🤖 AI Summary
This work systematically investigates safety risks of world models in embodied intelligent agents, specifically within autonomous driving and robotics. Addressing the potential for hazardous environmental or agent-level consequences arising from inaccurate predictions and unsafe control generation, we propose the first safety risk analysis framework tailored to embodied world modeling. Our methodology integrates literature review with empirical evaluation: we collect prediction outputs from state-of-the-art world models, identify and categorize recurrent failure modes—including temporal misalignment, physical inconsistency, and boundary violation—and establish a pathology-driven taxonomy. We further design quantitative metrics for assessing predictive safety and validate their efficacy across multiple case studies. The study uncovers critical vulnerabilities in current world models, revealing fundamental trade-offs between prediction fidelity and safety guarantees. These findings provide both theoretical foundations and empirical evidence to guide the development of safety-aware world modeling techniques.
📝 Abstract
The rapid progress in embodied artificial intelligence has highlighted the necessity for more advanced and integrated models that can perceive, interpret, and predict environmental dynamics. In this context, World Models (WMs) have been introduced to provide embodied agents with the abilities to anticipate future environmental states and fill in knowledge gaps, thereby enhancing agents' ability to plan and execute actions. However, when dealing with embodied agents it is fundamental to ensure that predictions are safe for both the agent and the environment.
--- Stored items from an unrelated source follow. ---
Relaxed structures: PoSbBr

In PoSbBr, one Po atom in 9 was replaced by Sc, Ta or Bi. All runs used one cell of 27 atoms, in which the atoms and the lattice relaxed.

PoSbBr (P3m1), relaxed in r2SCAN+D3(BJ):
{"group": "P3m1", "cell": {"a": 4.256, "c": 6.59}, "sites": [["Br", "1c", "2/3", "1/3", 0.2875], ["Po", "1b", "1/3", "2/3", 0.7334], ["Sb", "1a", 0, 0, 0.0015]]}

PoSbBr (P3m1), relaxed in rVV10:
{"group": "P3m1", "cell": {"a": 4.343, "c": 6.485}, "sites": [["Br", "1c", "2/3", "1/3", 0.2984], ["Po", "1b", "1/3", "2/3", 0.7246], ["Sb", "1a", 0, 0, 0.9996]]}

Sc substituting for Po in PoSbBr (P3m1), 1 in 9, spin-polarized, relaxed in r2SCAN+D3(BJ):
{"group": "R3m", "cell": {"a": 12.731, "c": 19.827}, "sites": [["Br", "9b", 0.1957, 0.0979, 0.0882], ["Br", "9b", 0.2214, 0.1107, 0.7981], ["Br", "9b", 0.2214, 0.1107, 0.4608], ["Po", "3a", 0, 0, 0.3149], ["Po", "3a", 0, 0, 0.6447], ["Po", "18c", 0.0013, 0.339, 0.9785], ["Sb", "9b", 0.1044, 0.2087, 0.9016], ["Sb", "9b", 0.1105, 0.5553, 0.2211], ["Sb", "9b", 0.1109, 0.2217, 0.2251], ["Sc", "3a", 0, 0, 0.0173]]}

Sc substituting for Po in PoSbBr (P3m1), 1 in 9, spin-polarized, relaxed in rVV10:
{"group": "R3m", "cell": {"a": 13.015, "c": 19.391}, "sites": [["Br", "9b", 0.1942, 0.0971, 0.0947], ["Br", "9b", 0.2204, 0.1102, 0.4552], ["Br", "9b", 0.2205, 0.1102, 0.7921], ["Po", "3a", 0, 0, 0.3145], ["Po", "3a", 0, 0, 0.6466], ["Po", "18c", 0.0005, 0.337, 0.9808], ["Sb", "9b", 0.1027, 0.2055, 0.9018], ["Sb", "9b", 0.109, 0.5545, 0.8909], ["Sb", "9b", 0.1105, 0.5553, 0.2208], ["Sc", "3a", 0, 0, 0.0203]]}

Ta substituting for Po in PoSbBr (P3m1), 1 in 9, spin-polarized, relaxed in r2SCAN+D3(BJ):
{"group": "R3m", "cell": {"a": 12.702, "c": 19.827}, "sites": [["Br", "9b", 0.1895, 0.0947, 0.0855], ["Br", "9b", 0.2171, 0.4343, 0.4618], ["Br", "9b", 0.2215, 0.443, 0.1271], ["Po", "3a", 0, 0, 0.3173], ["Po", "3a", 0, 0, 0.6446], ["Po", "18c", 0.0064, 0.334, 0.3122], ["Sb", "9b", 0.0989, 0.1978, 0.9087], ["Sb", "9b", 0.1099, 0.5549, 0.219], ["Sb", "9b", 0.1103, 0.2207, 0.2265], ["Ta", "3a", 0, 0, 0.0117]]}

Ta substituting for Po in PoSbBr (P3m1), 1 in 9, spin-polarized, relaxed in rVV10:
{"group": "R3m", "cell": {"a": 13.015, "c": 19.394}, "sites": [["Br", "9b", 0.188, 0.094, 0.0918], ["Br", "9b", 0.219, 0.4381, 0.4554], ["Br", "9b", 0.2213, 0.4427, 0.1216], ["Po", "3a", 0, 0, 0.3175], ["Po", "3a", 0, 0, 0.6455], ["Po", "18c", 0.0045, 0.3346, 0.3142], ["Sb", "9b", 0.0966, 0.1932, 0.9082], ["Sb", "9b", 0.11, 0.555, 0.2195], ["Sb", "9b", 0.1102, 0.5551, 0.8933], ["Ta", "3a", 0, 0, 0.0151]]}

Bi substituting for Po in PoSbBr (P3m1), 1 in 9, relaxed in r2SCAN+D3(BJ):
{"group": "R3m", "cell": {"a": 12.716, "c": 19.61}, "sites": [["Bi", "3a", 0, 0, 0.9887], ["Br", "9b", 0.2146, 0.1073, 0.1199], ["Br", "9b", 0.2204, 0.4407, 0.4577], ["Br", "9b", 0.2218, 0.1109, 0.4578], ["Po", "3a", 0, 0, 0.3103], ["Po", "3a", 0, 0, 0.6451], ["Po", "18c", 0, 0.3346, 0.9786], ["Sb", "9b", 0.108, 0.216, 0.8954], ["Sb", "9b", 0.1099, 0.5549, 0.2211], ["Sb", "9b", 0.1108, 0.2217, 0.2204]]}

Bi substituting for Po in PoSbBr (P3m1), 1 in 9, relaxed in rVV10:
{"group": "R3m", "cell": {"a": 12.986, "c": 19.407}, "sites": [["Bi", "3a", 0, 0, 0.9894], ["Br", "9b", 0.2155, 0.1077, 0.1172], ["Br", "9b", 0.2206, 0.4411, 0.4543], ["Br", "9b", 0.2217, 0.1109, 0.4553], ["Po", "3a", 0, 0, 0.3133], ["Po", "3a", 0, 0, 0.6474], ["Po", "18c", 0.0002, 0.3342, 0.9812], ["Sb", "9b", 0.1089, 0.2178, 0.8946], ["Sb", "9b", 0.1101, 0.5551, 0.2218], ["Sb", "9b", 0.1111, 0.2222, 0.2219]]}
Relaxed structures: Y3Si5 on Si(111), with segregated Hf

The contact is strained to fit the semiconductor's face, in one or more orientations, and the learned potential PET-MAD chose the terminations. DFT then relaxed each cell, with the semiconductor's middle held.

A periodic cell with two interfaces (Hf2Si63Y10), relaxed in r2SCAN:
75
Lattice="0 6.6622 0 -5.7697 -3.3311 0 -0.0138 -0.0109 39.1337" pbc="T T T"
Si -3.846 0 1.178
Si 0 0 1.178
Si -1.923 3.331 1.178
Si -3.846 -2.221 1.963
Si -5.77 1.11 1.963
Si -1.923 1.11 1.963
Si -3.846 -2.221 4.318
Si -5.77 1.11 4.318
Si -1.923 1.11 4.318
Si -5.77 -1.11 5.104
Si -1.923 -1.11 5.104
Si -3.846 2.221 5.104
Si -1.929 -1.114 7.464
Si -3.848 2.215 7.462
Si -0.006 2.222 7.461
Si -3.847 -0.009 8.249
Si -5.765 3.328 8.219
Si -1.925 3.326 8.252
Si -3.874 -0.01 10.59
Si -0.01 0.018 10.554
Si -1.958 3.342 10.597
Si -3.922 -2.242 11.543
Si -1.901 1.074 11.471
Si -0.02 4.515 11.476
Y -3.847 0.071 13.5
Y -1.864 3.307 13.498
Hf -0.088 6.602 13.587
Si -5.498 -1.313 15.408
Si -3.871 2.612 15.427
Si -2.176 5.397 15.436
Si -5.774 1.137 15.454
Si -1.94 1.119 15.455
Y -0.114 -0.035 17.498
Y -3.878 0.105 17.486
Y -1.822 3.257 17.488
Si -2.212 5.378 19.545
Si -5.545 -1.245 19.606
Si -1.939 1.092 19.595
Si -3.849 2.522 19.55
Si -0.01 4.448 19.598
Y -0.032 6.604 21.649
Y -3.826 0.044 21.658
Y -1.927 3.317 21.654
Si -4.151 -2.094 23.71
Si -1.923 -1.099 23.673
Si -1.59 1.279 23.736
Si -3.83 2.222 23.674
Si -0.018 4.185 23.728
Y -3.798 0.027 25.641
Hf -5.775 3.23 25.561
Y -1.991 3.379 25.647
Si -5.758 -1.187 27.594
Si -3.899 2.226 27.663
Si -1.863 5.57 27.661
Si -3.852 -0.028 28.544
Si -1.907 3.306 28.538
Si -5.76 3.333 28.579
Si -3.866 -0.009 30.885
Si -0.018 -0.003 30.915
Si -1.937 3.322 30.883
Si -1.939 1.101 31.672
Si -3.854 4.432 31.671
Si -0.012 4.43 31.671
Si -3.86 -2.232 34.03
Si -1.937 1.099 34.03
Si -0.014 4.431 34.03
Si -1.937 -1.121 34.815
Si -3.86 2.21 34.815
Si -0.014 2.21 34.815
Si -1.937 -1.121 37.171
Si -3.86 2.21 37.171
Si -0.014 2.21 37.171
Si -3.86 -0.011 37.956
Si -0.014 -0.011 37.956
Si -1.937 3.32 37.956

Relaxed structures: W2TiMoTe8

In W2TiMoTe8, every Te atom was replaced by S or Se. Each began in the structure of W2TiMoTe8, and the atoms and the lattice relaxed within its symmetry.

W2TiMoTe8 (P3m1), relaxed in rev-vdW-DF2 (Quantum ESPRESSO):
{"group": "P3m1", "cell": {"a": 3.585, "c": 28.033}, "sites": [["Mo", "1c", "2/3", "1/3", 0.1251], ["Te", "1a", 0, 0, 0.0609], ["Te", "1a", 0, 0, 0.1894], ["Te", "1a", 0, 0, 0.5603], ["Te", "1a", 0, 0, 0.6894], ["Te", "1c", "2/3", "1/3", 0.3094], ["Te", "1c", "2/3", "1/3", 0.4399], ["Te", "1c", "2/3", "1/3", 0.8108], ["Te", "1c", "2/3", "1/3", 0.9398], ["Ti", "1a", 0, 0, 0.3747], ["W", "1a", 0, 0, 0.8753], ["W", "1c", "2/3", "1/3", 0.6249]]}

W2TiMoS8 (P3m1), relaxed in r2SCAN+rVV10 (VASP):
{"group": "P3m1", "cell": {"a": 3.208, "c": 24.713}, "sites": [["Mo", "1c", "2/3", "1/3", 0.1254], ["S", "1a", 0, 0, 0.0629], ["S", "1a", 0, 0, 0.1879], ["S", "1a", 0, 0, 0.5618], ["S", "1a", 0, 0, 0.6873], ["S", "1c", "2/3", "1/3", 0.3129], ["S", "1c", "2/3", "1/3", 0.4366], ["S", "1c", "2/3", "1/3", 0.8125], ["S", "1c", "2/3", "1/3", 0.938], ["Ti", "1a", 0, 0, 0.3747], ["W", "1a", 0, 0, 0.8752], ["W", "1c", "2/3", "1/3", 0.6246]]}

W2TiMoS8 (P3m1), relaxed in rev-vdW-DF2 (Quantum ESPRESSO):
{"group": "P3m1", "cell": {"a": 3.204, "c": 24.537}, "sites": [["Mo", "1c", "2/3", "1/3", 0.1258], ["S", "1a", 0, 0, 0.0624], ["S", "1a", 0, 0, 0.1893], ["S", "1a", 0, 0, 0.5604], ["S", "1a", 0, 0, 0.688], ["S", "1c", "2/3", "1/3", 0.3119], ["S", "1c", "2/3", "1/3", 0.4373], ["S", "1c", "2/3", "1/3", 0.8115], ["S", "1c", "2/3", "1/3", 0.9392], ["Ti", "1a", 0, 0, 0.3746], ["W", "1a", 0, 0, 0.8753], ["W", "1c", "2/3", "1/3", 0.6242]]}

W2TiMoSe8 (P3m1), relaxed in rev-vdW-DF2 (Quantum ESPRESSO):
{"group": "P3m1", "cell": {"a": 3.34, "c": 25.965}, "sites": [["Mo", "1c", "2/3", "1/3", 0.1256], ["Se", "1a", 0, 0, 0.0617], ["Se", "1a", 0, 0, 0.1895], ["Se", "1a", 0, 0, 0.5601], ["Se", "1a", 0, 0, 0.6887], ["Se", "1c", "2/3", "1/3", 0.311], ["Se", "1c", "2/3", "1/3", 0.4382], ["Se", "1c", "2/3", "1/3", 0.8111], ["Se", "1c", "2/3", "1/3", 0.9397], ["Ti", "1a", 0, 0, 0.3746], ["W", "1a", 0, 0, 0.8754], ["W", "1c", "2/3", "1/3", 0.6244]]}

Relaxed point defects in Al4CO4 (Cmc21)

Each is one defect in a periodic cell, named by the atoms that it adds and removes. Nearby atoms may have rearranged, and its site needn't be the most stable one. Unless it was free, the lattice is the bulk crystal's, which may come from another functional.

One interstitial He atom (Al8C2HeO8), relaxed in r2SCAN with the lattice free:
19
Lattice="-2.935 -4.2772 0.0259 -2.935 4.2772 -0.0259 0 0.0546 -8.9266" pbc="T T T"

In this article, we conduct a comprehensive literature review of World Models in the domains of autonomous driving and robotics, with a specific focus on the safety implications of scene and control generation tasks. Our review is complemented by an empirical analysis, wherein we collect and examine predictions from state-of-the-art models, identify and categorize common faults (herein referred to as pathologies), and provide a quantitative evaluation of the results.